I want 12 DDR5 slots to maximize memory bandwidth, but not 24 (as fully populated data rates drop to 3600)
While I only have 10Gb and 40/56Gb switches right now, 25Gb NICs onboard seem like a good option for future expansion
Now here is my question: Looking at the server products all offer 24 ram slots, which means that all of these seem to use a different motherboard than the one they’re selling separately.
Other vendors (e.g. Supermicro) typically develop server lines and decide to sell components (chassis, motherboard, etc.) separately for replacement and upgrade purposes.
Anyone with insights to this seemingly weird strategy on ASUS’s part?
I ended up getting one of these B2B ASUS boards because they were the only server boards offering overclocking-like features of “Core Optimizer” and “Engine Boost” which actually did boost my memory bandwidth numbers quiet substantially over the features turned off.
Gigabyte does the same thing with Gigabyte B2B, Asrock has Asrock Rack and MSI has MSI Enterprise Platform Solutions.
I was also interested in that motherboard (K14PA-U12), but I had to reject it from consideration because they’ve declined to support Turin.
It’s pretty unfortunate, as otherwise it looked like the best SP5 motherboard for my purposes. Providing a ton of MCIO ports is way better than PCIe slots blocked by DIMM slots (Gigabyte) or throwing like half the lanes away (Supermicro).

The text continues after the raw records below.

formula; symmetry; system; method; remark; result
amorphous P77W14Si9; -; -; ML-DFT-r2SCAN; "a learned potential made the glass; the modulus is about 15% above a fully relaxed glass's"; modulus of elasticity 76 GPa
amorphous Si-B-Al-Zn-O (cation ratio Si:B:Al:Zn = 34:32:25:9); -; -; ML-DFT-r2SCAN; a learned potential made the glass; zero-frequency dielectric constant 5.06
a-SiO2/a-HfO2 heterostructure with a ternary oxide interlayer of 75 cation% Be and 25 cation% Na; -; -; ML-DFT-r2SCAN; "a learned potential made the glass; this method failed a lab check; the HfO2 is largely crystalline"; threshold voltage shift -0.413 V
CuZn2GaSe4; #121; antisite copper on the zinc sublattice (CuZn); ML-r²SCAN with HSE06 band edges; further charges may be stable; E(0/-) - E_VBM 0.56 eV
SnSe2 monolayer on an Ir (100) electrode; -; -; ML-r²SCAN+rVV10 with HSE06 band edges; this method failed a lab check; Schottky barrier to the conduction band 0.27 eV
orthorhombic PbZrO3 (001)/tetragonal SrWO4 (001), lattice match 3; -; -; ML-r²SCAN+rVV10 with HSE06 band edges; -; band offset VBM(PbZrO3) − VBM(SrWO4) 2.26 eV
BaZnOTe; #186; temp. 300 K; ML-DFT-r2SCAN; -; lattice thermal conductivity κ_pure of isotopically pure material 3.9 W/(m K)
Sc7Ti13Ge8; #129; -; ML-DFT-r2SCAN; -; plasma energy ħω_p 1.69 eV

On the other hand, maybe it’s better this way… it’s an Asus product, and I’ve been told that the support for their “enterprise” level gear isn’t any better than for the consumer stuff. Not supporting 9005 definitely isn’t a good sign in that area.

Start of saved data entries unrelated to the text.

Estimates, from a fitted model

ML-estimated atomic volume [Å³]
P4bm Nb$_3$P$_2$O$_9$, 12.7
Pna21 KYbS2O8, 13.6
Ca$_2$Ge$_3$SrO$_9$, 13.1
LaDyO3, 15.3
AlMg$_3$Dy$_2$, 25
Cu2H7O9PSr, 9.4
AgHoSe$_2$, 25
V2H12C4S5N2F2, 11.9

Is there a technical reason for this? Asus seems to be the only one doing this with SP5.
I know alot of the SP3 EPYC motherboards didn’t support support all generations of EPYC, but I think that was due to PCIe generations changing.
I assume that this is due to Turin having up to 500W TDP and Genoa only 400W TDP. Either you exclude half of the Turin line from support (does not look good) or you simply don’t support Turin at all.

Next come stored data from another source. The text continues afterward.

{"compound": "Mg2RaN2", "space_group": "#139", "method": "ML-r2SCAN", "effective mass of holes [m0]": 1.05}
{"compound": "InMgS3", "space_group": "#14", "method": "ML-r²SCAN+rVV10", "effective mass of holes [m0]": 2.15}
{"compound": "VHIF", "space_group": "#160", "method": "ML-r²SCAN+rVV10", "effective mass of holes [m0]": 4.6}
{"compound": "Rb2KRhO4", "space_group": "I-4", "method": "ML-r2SCAN", "effective mass of holes [m0]": 17.4}
{"compound": "LiCd2AlS4", "space_group": "#31", "method": "ML-r²SCAN+rVV10", "effective mass of holes [m0]": 1.40}
{"compound": "K3TaS4", "space_group": "#42", "method": "ML-r2SCAN", "effective mass of holes [m0]": 2.07}
{"compound": "Pb2PuFeO6", "space_group": "#146", "method": "ML-r²SCAN+U", "effective mass of holes [m0]": 2.87}
{"compound": "Zn2SnGeN4", "space_group": "#82", "method": "ML-r2SCAN", "effective mass of holes [m0]": 1.04}
{"compound": "MgPtTeO6", "space_group": "#186", "method": "ML-r2SCAN", "effective mass of holes [m0]": 4.2}
{"compound": "Ag2InAlTe4", "space_group": "#17", "method": "ML-r2SCAN", "effective mass of holes [m0]": 0.56}
{"compound": "TlUO4", "space_group": "#65", "method": "ML-r2SCAN", "effective mass of holes [m0]": 3.7}
{"compound": "copper(II) fluorosulfate", "space_group": "#14", "method": "ML-r2SCAN", "effective mass of holes [m0]": 8.7}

Considered making this a requirement as well, but it dawned on me that an upgrade to Turin (to me) requires a new set of RAM sticks (6400MT) and a new CPU, both outprice the mobo by a wide margin (at least for the time being). So instead I settled on a mobo without upgrade path.
According to its manual Supermicro H13SSL only supports Turin starting revision 2.00, and only supports DDR5-6400 starting with revision 2.01 (p.31f).
So, maybe it’s not the TDP, but other specs of the Turin platform that require a rework of motherboards.
Apparently because ASUS lowballed the Flash ROM size by using only a 16 MiB chip. I think this also happened a few times with Supermicro and AsRock Rack boards where the new PCB revision only difference is that it has a bigger chip. So you would need to maintain two different BIOS images to support both Processor lines.